Nutsinee has just now created a damping filter for this pair of violin modes, so hopefully this will be enough to avoid growth of this peaks to the point of causing appearance of the 2kHz glitch line but only time will tell.
A small note for the operation purpose: Borja's 2kHz glitches thresholds on 1009.44Hz and 1009.49Hz correspond to
8e-13 and 6.5e-13 m/sqrt(Hz) in the (dtt calibrated) CAL-DELTAL_EXTERNAL_DQ channel in November
and
7e-13 and 4.4e-13 m/sqrt(Hz) in January.
Now that the guardian is turning the damping on, these two modes should be well controlled. But if something bad happened and the modes ring up I would suggest operators to take some time to damp the mode when they get close to 1e-12 on DARM FOM.
10:16:08 OMC DCPD Saturation
Nothing jumps out as apparent at this time.

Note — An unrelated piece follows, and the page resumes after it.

dried a-SiO2 with strained, exposed Si atoms and 1.4 free OH groups per nm², surface O atom (bonded to Si, and to Si of the adsorbate; level with the adsorbate-free surface's top heavy atom) beside reacted SiPh(OMe)3 (split into C8H11O2Si (on O) and CH3O (on Si)), coverage 0.69 per nm²; r2SCAN ΔSCF on r2SCAN+rVV10 geometries (remark: its lab check passed, but had no case like this; one small patch, and a learned potential made the glass; the surface is metastable, as it has a lower form; other products may be lower); core-level O 1s binding energy (from the vacuum level of the adsorbate-free surface, calibrated to one measured line): 536.98 eV; core-level O 1s binding-energy shift (relative to the substrate's own line): -1.19 eV; initial-state part of the O 1s shift (relative to the substrate's own line): -1.14 eV; final-state (screening) part of the O 1s shift (relative to the substrate's own line): -0.05 eV
amorphous Al2O3 surface at a coverage of 7.2 OH per nm², surface O atom (bonded to 2 H and Al; donating an H bond to Br; 0.1 Å below the adsorbate-free surface's top heavy atom) beside reacted HBr (split into Br (with no bond to the surface) and H (on O)), coverage 0.90 per nm²; HSE06 ΔSCF on r2SCAN+rVV10 geometries (remark: its lab check passed, but had no case like this; one small patch, and a learned potential made the glass; the surface is metastable, as it has a lower form; other products may be lower); core-level O 1s binding energy (from the vacuum level of the adsorbate-free surface, calibrated to one measured line): 539.44 eV; core-level O 1s binding-energy shift (relative to the substrate's own line): 3.45 eV
amorphous HfO2 surface at a coverage of 6.7 OH per nm², O atom (bonded to C, and to Hf of the surface) of intact adsorbed tBuCOOH, coverage 0.84 per nm²; PBEsol ΔSCF on r2SCAN+rVV10 geometries (remark: its lab check passed, but had no case like this; one small patch, and a learned potential made the glass; at best metastable, as a reacted form is lower); core-level O 1s binding energy (from the vacuum level of the adsorbate-free surface, calibrated to one measured line): 537.06 eV; core-level O 1s binding-energy shift (relative to the substrate's own line): 2.55 eV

Initiating re-lock. Had to re-align Beam Splitter/PRM and PR2. We'll see.
ITMY Roll Mode seems to be an ongoing obstacle to locking.
17 minutes for for damping. Added 30degrees to phase (60 total) and increased gain from 10 to 20.
Unsuccessful lock attempt @ LOWNOISE_ASC. decrease in ASAIR_B_RF90
11:08UTC Begin Initial Alignment